Using the post on MARL tasks below, state how many cards each player starts with in a Hanabi game for 4-5 players.

*Document passage*:
[Start of section]
Post

MARL Tasks

This note will be consistently updated.

List

Overcooked

This environment is designed to test the human-ai coordination, or used as a zero-shot coordination task.

Resources

  1. [GitHub Repo: overcooked_ai]
  2. [Online Game]
  3. [An Environment Wrapper: PantheonRL]

Hanabi

Objective

Players work collaboratively to put on a firework show by placing a series of cards in the correct order. The objective is to complete a series of five cards of the same color in ascending numerical order (1 to 5) for each color.

  • Cards Facing Outwards: One distinctive rule of Hanabi is that players hold their cards facing outwards, meaning they can see everyone else’s cards but their own. This facilitates a cooperative environment where players rely on each other’s hints to figure out their cards.
  • Communication: Communication is restricted to the formal hint-giving process to maintain the game’s difficulty and collaborative spirit.

Components

  • Deck: Consists of 50 cards, distributed into 5 different colors (red, yellow, green, blue, white), with each color having numbers from 1 to 5 (1s x3, 2s x2, 3s x2, 4s x2, and 5s x1).
  • Hint tokens: 8 in total, used to give hints to other players.
  • Fuse tokens: 3 in total, representing the players’ “lives”.

Setup

  1. Number of players: 2-5 players.
  2. Hand size: Depending on the number of players, each player starts with a hand of cards (5 cards for 2-3 players, 4 cards for 4-5 players).
  3. Initial layout: Players hold their cards facing outwards so they can’t see their cards but can see others’.
[End of section]
*Entries provided*:
[Start of section]
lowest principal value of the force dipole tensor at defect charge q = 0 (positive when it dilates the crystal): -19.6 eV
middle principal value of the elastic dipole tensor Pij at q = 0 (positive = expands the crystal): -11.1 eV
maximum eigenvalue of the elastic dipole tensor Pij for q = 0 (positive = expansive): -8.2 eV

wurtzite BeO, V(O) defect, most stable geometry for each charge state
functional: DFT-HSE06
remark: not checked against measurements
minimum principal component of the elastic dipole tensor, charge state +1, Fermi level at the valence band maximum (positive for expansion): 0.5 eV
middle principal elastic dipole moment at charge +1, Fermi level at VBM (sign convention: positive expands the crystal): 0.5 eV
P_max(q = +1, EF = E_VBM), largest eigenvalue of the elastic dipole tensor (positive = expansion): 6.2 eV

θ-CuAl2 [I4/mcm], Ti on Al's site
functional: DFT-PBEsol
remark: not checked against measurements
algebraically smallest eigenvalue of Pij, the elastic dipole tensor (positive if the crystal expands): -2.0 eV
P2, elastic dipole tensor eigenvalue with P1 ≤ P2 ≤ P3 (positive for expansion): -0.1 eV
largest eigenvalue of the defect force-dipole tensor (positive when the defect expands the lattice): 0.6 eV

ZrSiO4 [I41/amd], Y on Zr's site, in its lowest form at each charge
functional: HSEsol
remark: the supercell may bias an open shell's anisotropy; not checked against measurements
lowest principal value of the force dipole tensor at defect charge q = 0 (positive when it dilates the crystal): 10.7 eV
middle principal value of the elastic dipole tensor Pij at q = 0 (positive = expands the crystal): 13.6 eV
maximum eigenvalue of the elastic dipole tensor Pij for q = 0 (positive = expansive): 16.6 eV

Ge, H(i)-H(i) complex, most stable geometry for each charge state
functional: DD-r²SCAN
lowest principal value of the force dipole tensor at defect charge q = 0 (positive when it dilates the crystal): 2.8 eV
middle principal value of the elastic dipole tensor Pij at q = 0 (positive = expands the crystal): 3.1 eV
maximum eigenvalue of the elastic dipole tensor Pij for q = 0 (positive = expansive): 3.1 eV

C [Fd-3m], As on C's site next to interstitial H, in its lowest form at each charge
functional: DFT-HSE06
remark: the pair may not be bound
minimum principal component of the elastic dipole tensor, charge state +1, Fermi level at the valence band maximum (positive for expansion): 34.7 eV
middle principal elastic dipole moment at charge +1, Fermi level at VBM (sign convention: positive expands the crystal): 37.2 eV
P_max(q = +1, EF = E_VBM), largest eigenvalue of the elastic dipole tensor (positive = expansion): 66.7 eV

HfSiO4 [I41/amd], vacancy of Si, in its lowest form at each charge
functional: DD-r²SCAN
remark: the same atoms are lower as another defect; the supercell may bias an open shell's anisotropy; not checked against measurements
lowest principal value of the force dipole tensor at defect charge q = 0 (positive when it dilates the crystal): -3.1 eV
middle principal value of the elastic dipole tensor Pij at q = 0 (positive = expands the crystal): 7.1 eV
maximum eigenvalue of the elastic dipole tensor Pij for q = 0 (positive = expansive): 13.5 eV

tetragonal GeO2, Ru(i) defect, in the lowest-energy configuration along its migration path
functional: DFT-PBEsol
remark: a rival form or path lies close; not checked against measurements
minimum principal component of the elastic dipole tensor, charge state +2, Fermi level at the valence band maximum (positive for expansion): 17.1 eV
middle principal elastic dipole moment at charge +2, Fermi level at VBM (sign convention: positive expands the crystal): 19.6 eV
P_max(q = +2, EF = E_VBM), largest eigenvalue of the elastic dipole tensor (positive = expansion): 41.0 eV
[End of section]
[Start of section]
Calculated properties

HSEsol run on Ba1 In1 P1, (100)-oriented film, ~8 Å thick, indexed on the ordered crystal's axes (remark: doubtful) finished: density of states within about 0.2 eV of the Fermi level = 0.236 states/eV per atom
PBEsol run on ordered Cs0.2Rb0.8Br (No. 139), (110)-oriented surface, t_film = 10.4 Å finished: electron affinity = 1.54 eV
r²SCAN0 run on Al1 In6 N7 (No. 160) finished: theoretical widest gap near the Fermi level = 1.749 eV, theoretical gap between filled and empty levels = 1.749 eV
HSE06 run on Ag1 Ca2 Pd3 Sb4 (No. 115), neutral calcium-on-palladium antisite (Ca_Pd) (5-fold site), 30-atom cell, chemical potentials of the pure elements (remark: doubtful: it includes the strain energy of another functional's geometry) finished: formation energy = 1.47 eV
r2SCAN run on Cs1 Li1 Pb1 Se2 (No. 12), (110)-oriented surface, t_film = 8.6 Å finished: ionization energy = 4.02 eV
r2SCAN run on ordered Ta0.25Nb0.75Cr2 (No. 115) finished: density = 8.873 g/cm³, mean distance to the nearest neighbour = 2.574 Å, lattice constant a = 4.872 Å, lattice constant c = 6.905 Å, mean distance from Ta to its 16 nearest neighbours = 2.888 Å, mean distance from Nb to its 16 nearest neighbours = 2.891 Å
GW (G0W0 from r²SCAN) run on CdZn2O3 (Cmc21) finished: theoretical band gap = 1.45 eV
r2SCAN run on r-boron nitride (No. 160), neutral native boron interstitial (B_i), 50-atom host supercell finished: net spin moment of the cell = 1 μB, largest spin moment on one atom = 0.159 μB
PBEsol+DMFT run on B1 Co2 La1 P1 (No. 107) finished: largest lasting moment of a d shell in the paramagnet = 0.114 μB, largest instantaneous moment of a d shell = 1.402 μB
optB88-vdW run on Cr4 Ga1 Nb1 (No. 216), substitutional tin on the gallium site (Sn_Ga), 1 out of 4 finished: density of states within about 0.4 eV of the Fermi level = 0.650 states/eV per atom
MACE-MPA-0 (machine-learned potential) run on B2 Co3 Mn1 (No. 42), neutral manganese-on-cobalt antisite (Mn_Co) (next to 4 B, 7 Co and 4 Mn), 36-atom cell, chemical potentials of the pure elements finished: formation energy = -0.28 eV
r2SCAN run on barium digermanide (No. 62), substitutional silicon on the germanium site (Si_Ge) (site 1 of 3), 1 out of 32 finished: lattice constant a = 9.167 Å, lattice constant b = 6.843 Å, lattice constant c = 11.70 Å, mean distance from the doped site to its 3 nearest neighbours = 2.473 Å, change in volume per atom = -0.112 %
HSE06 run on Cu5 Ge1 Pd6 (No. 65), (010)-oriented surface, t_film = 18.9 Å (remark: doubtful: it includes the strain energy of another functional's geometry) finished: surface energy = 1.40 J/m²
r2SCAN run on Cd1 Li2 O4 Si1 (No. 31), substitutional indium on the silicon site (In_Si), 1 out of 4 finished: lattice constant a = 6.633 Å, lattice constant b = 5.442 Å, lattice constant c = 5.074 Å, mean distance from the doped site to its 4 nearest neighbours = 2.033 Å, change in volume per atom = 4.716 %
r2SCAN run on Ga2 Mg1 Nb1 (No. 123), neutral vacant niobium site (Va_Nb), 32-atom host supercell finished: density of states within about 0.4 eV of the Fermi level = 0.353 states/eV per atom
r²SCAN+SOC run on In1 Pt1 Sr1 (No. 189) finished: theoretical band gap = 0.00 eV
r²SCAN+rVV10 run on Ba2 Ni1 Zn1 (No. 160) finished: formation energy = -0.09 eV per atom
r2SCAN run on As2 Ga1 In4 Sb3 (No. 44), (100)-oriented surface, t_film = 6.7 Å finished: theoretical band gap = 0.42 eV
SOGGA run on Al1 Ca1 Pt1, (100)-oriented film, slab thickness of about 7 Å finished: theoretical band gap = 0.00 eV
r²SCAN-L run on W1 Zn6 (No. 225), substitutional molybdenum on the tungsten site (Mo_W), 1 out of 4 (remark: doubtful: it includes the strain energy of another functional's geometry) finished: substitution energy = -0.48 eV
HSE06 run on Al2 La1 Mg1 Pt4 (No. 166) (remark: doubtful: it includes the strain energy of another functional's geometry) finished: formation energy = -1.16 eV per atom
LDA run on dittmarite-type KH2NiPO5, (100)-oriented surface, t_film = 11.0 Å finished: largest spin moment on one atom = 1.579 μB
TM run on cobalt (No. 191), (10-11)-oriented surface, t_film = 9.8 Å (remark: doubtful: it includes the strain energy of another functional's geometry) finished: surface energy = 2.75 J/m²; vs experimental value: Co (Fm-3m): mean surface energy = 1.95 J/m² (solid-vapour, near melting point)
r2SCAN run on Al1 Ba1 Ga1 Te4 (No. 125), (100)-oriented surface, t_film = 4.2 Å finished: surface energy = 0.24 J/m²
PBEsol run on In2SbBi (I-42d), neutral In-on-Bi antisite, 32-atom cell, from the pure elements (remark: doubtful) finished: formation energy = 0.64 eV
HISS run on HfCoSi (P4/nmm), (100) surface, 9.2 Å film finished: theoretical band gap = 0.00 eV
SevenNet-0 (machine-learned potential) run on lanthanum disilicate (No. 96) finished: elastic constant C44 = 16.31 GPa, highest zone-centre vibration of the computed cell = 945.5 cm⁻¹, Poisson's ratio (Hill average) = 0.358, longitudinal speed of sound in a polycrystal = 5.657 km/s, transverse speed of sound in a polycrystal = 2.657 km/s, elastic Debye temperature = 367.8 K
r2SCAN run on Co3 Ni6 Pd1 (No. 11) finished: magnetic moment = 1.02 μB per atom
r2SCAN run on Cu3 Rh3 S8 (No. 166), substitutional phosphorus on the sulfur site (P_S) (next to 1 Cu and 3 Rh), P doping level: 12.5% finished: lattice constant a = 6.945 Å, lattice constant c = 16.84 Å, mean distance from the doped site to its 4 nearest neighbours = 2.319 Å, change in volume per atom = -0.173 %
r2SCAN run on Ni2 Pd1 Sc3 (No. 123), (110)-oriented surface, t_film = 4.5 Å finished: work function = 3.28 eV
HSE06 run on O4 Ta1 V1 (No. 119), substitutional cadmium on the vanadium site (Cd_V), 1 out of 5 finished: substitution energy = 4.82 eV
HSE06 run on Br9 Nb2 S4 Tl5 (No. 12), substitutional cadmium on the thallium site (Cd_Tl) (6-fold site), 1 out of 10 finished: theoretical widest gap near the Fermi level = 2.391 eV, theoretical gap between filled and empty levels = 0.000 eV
[End of section]
*Result*: Each player starts with 4 cards.